Freshman Tournaments in Football and Tennis Slated

NO WRITER ATTRIBUTED

With tennis and golf tournaments, touch and tackle football, and a track meet on his schedule, Adolph W. Samborski, director of Intramural Athletics, will launch a heavy program of Freshman interdormitory sports as soon as the Class of '44 gets settled in the Yard.

Entries for the tennis tournament, which heads off the Yardling program, are already being made at the Union and the Tennis and Squash Shop, Samborski said in an interview yesterday. The tournament, which will begin Monday, September 30, and will be played off during the week, will be held under the supervision of Freshman tennis coach, Dick Dorson. Dorson will probably select his Yardling team on the basis of the tournament showings.

Touch Football

The intramural touch football schedule will not begin until Monday, October 14, when Samborski hopes to have selected the necessary Yardlings to manage the teams. Each dormitory outfit, he explained, needs a manager to check up on attendance and to make certain that the men report for the games.

Managing the intramural teams rests upon a volunteer basis.

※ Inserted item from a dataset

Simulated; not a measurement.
{"formula": "Ca12MgZn5", "space_group": "Immm", "property": "electric field gradients and quadrupole couplings", "method": {"name": "r²SCAN", "program": "dft", "known_error": "In our tests on 74 crystals, 83 quadrupole couplings of various elements lay typically 10% from the measured ones, and within 25% four times in five, though small ones can be far off."}, "notes": ["The gradients are for atoms at rest. Vzz is the tensor's principal value of largest size. A coupling is the size of eQVzz/h, for the isotope's tabulated quadrupole moment Q (Stone, IAEA, INDC(NDS)-0833, 2021). A site's number counts its element's sites in the structure's order."], "caution": "Some of these results are doubtful; see the notes after them.", "structure": {"cell": {"a": 10.142, "b": 10.338, "c": 11.014}, "sites": [["Ca", "8l", 0, 0.1947, 0.2664], ["Ca", "8m", 0.3017, 0, 0.1749], ["Ca", "8n", 0.2238, 0.3184, 0], ["Mg", "2a", 0, 0, 0], ["Zn", "2c", 0.5, 0.5, 0], ["Zn", "4h", 0, 0.3636, 0.5], ["Zn", "4j", 0.5, 0, 0.3853]], "relaxed_in": "r²SCAN", "starting_structure": "a calculated one from the Alexandria database"}, "values": {"sites": {"Ca1": {"Vzz_1e21_V_per_m2": -1.39, "asymmetry": 0.94, "isotope": "43Ca", "quadrupole_coupling_size_MHz": 1.37, "highest_NQR_line_MHz": 0.266}, "Ca2": {"Vzz_1e21_V_per_m2": 0.49, "asymmetry": 0.46, "isotope": "43Ca", "quadrupole_coupling_size_MHz": 0.479, "highest_NQR_line_MHz": 0.1}, "Ca3": {"Vzz_1e21_V_per_m2": -1.94, "asymmetry": 0.19, "isotope": "43Ca", "quadrupole_coupling_size_MHz": 1.91, "highest_NQR_line_MHz": 0.408}, "Mg": {"Vzz_1e21_V_per_m2": 0.33, "asymmetry": 0.75, "isotope": "25Mg", "quadrupole_coupling_size_MHz": 1.61, "highest_NQR_line_MHz": 0.443}, "Zn1": {"Vzz_1e21_V_per_m2": 2.3, "asymmetry": 0.55, "Vzz_axis": "along b", "isotope": "67Zn", "quadrupole_coupling_size_MHz": 6.8, "highest_NQR_line_MHz": 1.94}, "Zn2": {"Vzz_1e21_V_per_m2": 2.66, "asymmetry": 0.52, "Vzz_axis": "along c", "isotope": "67Zn", "quadrupole_coupling_size_MHz": 7.85, "highest_NQR_line_MHz": 2.25}, "Zn3": {"Vzz_1e21_V_per_m2": -0.73, "asymmetry": 0.99, "isotope": "67Zn", "quadrupole_coupling_size_MHz": 2.14, "highest_NQR_line_MHz": 0.568}}}, "ground_state": {"method": "r²SCAN", "program": "dft", "energy_above_hull_meV_per_atom": 15, "magnetic_order": "none"}, "notes_on_the_results": {"notes": ["At Ca1, Ca2, Ca3 and Mg, a coarser mesh of k-points may change the gradient by up to a quarter, or by 0.04 × 10²¹ V/m² where it is small.", "Where the asymmetry is near 1, Vzz's sign and axis say little."]}, "run_times": {"this_property": ["r²SCAN single point with electric field gradients, 2 runs (18 atoms): 20 s (192 k-points) and 31 s (7×7×7 k-mesh) on 16 vCPUs (AMD EPYC)."]}}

Samborski said that the success of the program depends upon the type of managers he can find.

Appointed by Samborski, with the help of Eugene D. Keith '42, Student Council Manager of Freshman Affairs, and the hall proctors, the managers have an opportunity to meet many of their classmates and receive experience which will be useful in obtaining paying positions as house secretaries in later years.

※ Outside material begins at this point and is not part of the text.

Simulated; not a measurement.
{"formula": "MgMn2Ni9", "space_group": "P4/mmm", "property": "orbital make-up of the electronic states", "method": {"name": "r²SCAN, with Löwdin's projections of the states", "program": "our DFT code", "known_error": "In our tests on 61 crystals, our DFT code and VASP agreed within 0.05 eV on a centre and 1 point on a share nine times in ten, but another choice of orbitals often changes a share by 10 to 60% of itself, and typically moves a centre by 0.1 eV, or by 0.3 for an early metal's d and 0.7 for a metal's p."}, "notes": ["Our DFT code projects the states on free atoms' orbitals, made orthogonal by Löwdin's method, and our own script averages over energy, so counts and shares are approximate.", "A shell's centre is the mean energy of the middle 80% of its filled states, over all its element's atoms, and its marks are the means around their 10% and 90% points. Its count includes its share of the bonds, so a formally empty shell has one too.", "Energies are from the Fermi level, and states are counted down to −12 eV. A shell may have gaps between its marks, so its centre is a mean and needn't be a level. Weight in a distant band can pull a mark far out, and the centre too.", "Densities of states are of both spins, and are converged to about 5%, except beside narrow peaks and in dips. Those at the Fermi level are averaged over about 0.1 eV, so beside a steep edge they take in its tail.", "The rest of the states lies in shells that aren't named, such as most elements' outer s, or in no orbital, as between the atoms. Most metals' empty p shells aren't projected on, so their neighbours' counts and shares take in part of that weight.", "The remaining notes are on the crystal's structure and ground state.", "r²SCAN can give a metal moments that are too large, or that the real one lacks, and can choose the wrong order."], "structure": {"cell": {"a": 3.569, "c": 10.67}, "sites": [["Mg", "1a", 0, 0, 0], ["Mn", "2g", 0, 0, 0.3347], ["Ni", "1c", 0.5, 0.5, 0], ["Ni", "2e", 0, 0.5, 0.5], ["Ni", "2h", 0.5, 0.5, 0.3352], ["Ni", "4i", 0, 0.5, 0.1717]], "relaxed_in": "r²SCAN", "starting_structure": "a calculated one from the Alexandria database"}, "values": {"filled_shells": {"Mn 3d": {"electrons_per_atom": 5.7, "centre_eV": -2.55, "lower_mark_eV": -4.6, "upper_mark_eV": -0.7}, "Ni 3d": {"electrons_per_atom": 8.9, "centre_eV": -2.0, "lower_mark_eV": -3.8, "upper_mark_eV": -0.7}}, "states_at_the_fermi_level_per_eV_per_atom": 0.54, "mean_states_per_eV_per_atom_in_ranges_from_the_fermi_level": {"−1.5 to 0 eV": 1.98, "−0.3 to 0 eV": 0.58, "0 to 0.3 eV": 0.54, "0 to 1.5 eV": 0.4}, "shares_at_the_fermi_level_percent": {"Ni 3d": 70, "Mn 3d": 9, "the rest": 21}, "states_at_the_fermi_level_per_eV_per_atom_of_its_element": {"Mn 3d": 0.28, "Ni 3d": 0.51}}, "ground_state": {"method": "r²SCAN", "program": "our DFT code", "energy_above_hull_meV_per_atom": 38, "magnetic_order": "ferromagnetic"}, "notes_on_the_results": {"notes": ["Within 1.5 eV of the Fermi level the density of states, per eV and atom and averaged over about 0.1 eV, is highest (3.21) at −0.80 eV. Within 1.5 eV of the Fermi level it is lowest (0.19) at +0.95 eV."]}, "run_times": {"this_property": ["Our DFT code, r²SCAN single point with density of states (12 atoms, 400 k-points, 1,944-point k-mesh for the density of states, spin-polarised): 62 s on 16 vCPUs (AMD EPYC)."]}}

According to present plans, there will be 12 touch football teams which will be divided into two leagues. The six teams in each league will play off a tournament, and the league victora will fight for the Yard championship around November 20 when the program ends.

The intramural tackle football program will be based upon the second Freshman football squad, composed of all those who do not make the first squad. For the first time this year, the second squad will play House teams in the regular inter-House league. Along with the Freshmen, 10 teams will compete in the intramural league including eight House teams and the dormitory or out-of-House men.

A new experiment this fall, the intramural football program calls for a socalled double elimination tournament in which any team that is defeated twice will drop out.

Also on its fall schedule, the second Freshman squad will have contests with Huntington School, Roxbury Latin, Thayer Academy, and Kimball Union.

Repeating last year's not too successful experiment, Samborski has scheduled an intramural track meet for the middle of October. The meet, which will include discus and javelin throwing, and 12-pound shot put besides the usual racing and jumping events, should give the track coaching staff an opportunity to look over available material.

Although it is heaviest in the fall, the intramural Freshman sport program extends throughout the year. In the winter Yardling dorms play each other in basketball, while in the spring softball is the major sport. Plans are now being considered to extend the program into other athletics.

Attendance will be taken at all inter-dormitory events, and Freshmen who participate will receive credit for satisfying their compulsory athletic requirement.

Attendance Taken

Samborski was enthusiastic about the results of last year's Freshman program, and he hopes that with efficient managers he can get even better support from the Class of '44. The intramural sports program was begun, he said, largely to give Freshmen a chance to meet each other on common grounds. It also is designed to give every Yardling an opportunity to engage informally in a sport he enjoys. Every student, according to the College coaching staff, should engage in some competitive sport.